PODCAST | Matt Micucci interviews Piotr Rosolowski, co–director of the film The Prince and the Dybbuk.
Director Piotr Rosolowski and Elwira Niewiera presented their film The Prince and the Dybbuk in the Venice Classics strand of the 74th Venice International Film Festival. The documentary tells the story of the marvellous, fascinating, and intense life of filmmaker and producer Michael Waszinsky. We meet Rosolowski, who talked to us about the exciting research and filming process, a journey made of online research, film archives, long lost journals, yellow telephone books, and more. He tells us, among other things, about the grey areas of the film, left there also because there would be many stories about Rosolowski that could have been told – from his great film career, to his homosexuality, to his relationship with his Jewish heritage.

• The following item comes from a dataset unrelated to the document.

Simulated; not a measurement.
{"series": "Decomposition of MO2Br in the gas", "what_changes": "the metal M", "about": "These values are gathered from the members' own records, and the series may have further members that aren't given here. A pair of members is compared in the methods that have both. The methods disagree on it if two put it in opposite orders, each by more than any stated margin, and it's otherwise too close to tell if one is within that margin. Signs are counted likewise. A percentage is null where the mean size is within the margin. Agreement between methods doesn't show that they're right.", "quantities": [{"quantity": "log10 of the forward rate per second of the first step of decomposition, or of a ceiling on it, at 300 °C", "methods_and_checks": ["Single points in Gaussian bases in the DFT code, on PBE0-D3(BJ) structures, for the single steps that a search with the learned potential OrbMol-v2 found likeliest. Saddles have transition-state theory's rates, and bonds that break without one a ceiling, from rejoining at every collision. The rates are for 10 Pa of the vapour in 100 Pa of N2, and are forward ones alone, so less is lost where the products rejoin. Surfaces, chains and routes of several steps aren't counted, and can be far faster. Against 5 measured rates of silanes' and aluminium alkyls' eliminations at high pressure, the rates were off by a mean factor of 18.1 in ωB97M-V, 19.8 in PBE0-D3(BJ) and 86.0 in r²SCAN-D4. As free-energy barriers, in ωB97M-V, 8 differences between them of over 0.2 eV (0.68 on average) were 29% off, and 100% had the right sign. So ωB97M-V missed our pass mark (tenfold, with differences under 50% off and 85% right in sign). No transition metal's rate was checked, nor the slowing at low pressure."], "members": [{"member": "MoO2Br", "note": "In ωB97M-V at 300 °C the fastest is MoO2Br → MoO2 + Br, which has only a ceiling. It's for single molecules, with no oligomer counted. Its own record has doubts.", "ωB97M-V": -20.6, "PBE0-D3(BJ)": -21.4, "r²SCAN-D4": -22.4, "ωB97M(2)": -22.4, "CCSD(T)": -21.8}, {"member": "WO2Br", "note": "In ωB97M-V at 300 °C the fastest is WO2Br → WO2 + Br, which has only a ceiling. It's for single molecules, with no oligomer counted. Its own record has doubts.", "ωB97M-V": -22.9, "PBE0-D3(BJ)": -24.1, "r²SCAN-D4": -24.7, "ωB97M(2)": -23.7, "CCSD(T)": -22.2}], "agreement": {"margin": 0.5, "all methods": {"on_each_member's_sign": {"agree": 2, "disagree": 0}, "on_each_pair's_order": {"agree": 0, "disagree": 0, "too_close_to_tell": 1}}, "PBE0-D3(BJ) against ωB97M-V": {"on_each_member's_sign": {"agree": 2, "disagree": 0}, "on_each_pair's_order": {"agree": 1, "disagree": 0}, "mean_difference": -1.0, "mean_absolute_difference_as_percent_of_the_mean_size": 4.6, "mean_absolute_difference_in_changes_between_members_as_percent_of_their_mean_size": 17.4}, "r²SCAN-D4 against ωB97M-V": {"on_each_member's_sign": {"agree": 2, "disagree": 0}, "on_each_pair's_order": {"agree": 1, "disagree": 0}, "mean_difference": -1.8, "mean_absolute_difference_as_percent_of_the_mean_size": 8.3, "mean_absolute_difference_in_changes_between_members_as_percent_of_their_mean_size": 0.0}, "ωB97M(2) against ωB97M-V": {"on_each_member's_sign": {"agree": 2, "disagree": 0}, "on_each_pair's_order": {"agree": 1, "disagree": 0}, "mean_difference": -1.3, "mean_absolute_difference_as_percent_of_the_mean_size": 6.0, "mean_absolute_difference_in_changes_between_members_as_percent_of_their_mean_size": 43.5}, "CCSD(T) against ωB97M-V": {"on_each_member's_sign": {"agree": 2, "disagree": 0}, "on_each_pair's_order": {"agree": 0, "disagree": 0, "too_close_to_tell": 1}, "mean_difference": -0.25, "mean_absolute_difference_as_percent_of_the_mean_size": 4.4, "mean_absolute_difference_in_changes_between_members_as_percent_of_their_mean_size": 82.6}}}]}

The Prince and the Dybbuk: Who was Moshe Waks really? A golden boy of cinema, cunning fraud or a man who constantly confused the illusion of film with reality? The son of a poor Jewish blacksmith from Ukraine, died in Italy as Prince Michael Waszinsky, Hollywood producer and exiled Polish aristocrat. He made more than 50 films including cinema hits with Sophia Loren and Claudia Cardinale. However only one film was his true obsession—Der Dibuk (The Dybbuk)—based on an old Jewish legend, the most important and mystical Yiddish film ever made, directed by Michael Waszinsky shortly before the the outbreak of the World War II. To the american magazine “Variety” Waszinsky once claimed to be fascinated with the downfall of great nations. The related imagery of pogroms and migration are the sights and images that Waszinsky had so often witnessed in his life. It seems he had achieved almost everything he could possibly have wished, but something seemed to be stalking him, leaving him permanently restless. Waszinsky kept searching for the lost print of his film Der Dibuk (The Dybbuk) which held his early memories of the jewish shtetl and his first love. What secrets did he keep hidden in this old masterpiece of Yiddish cinema?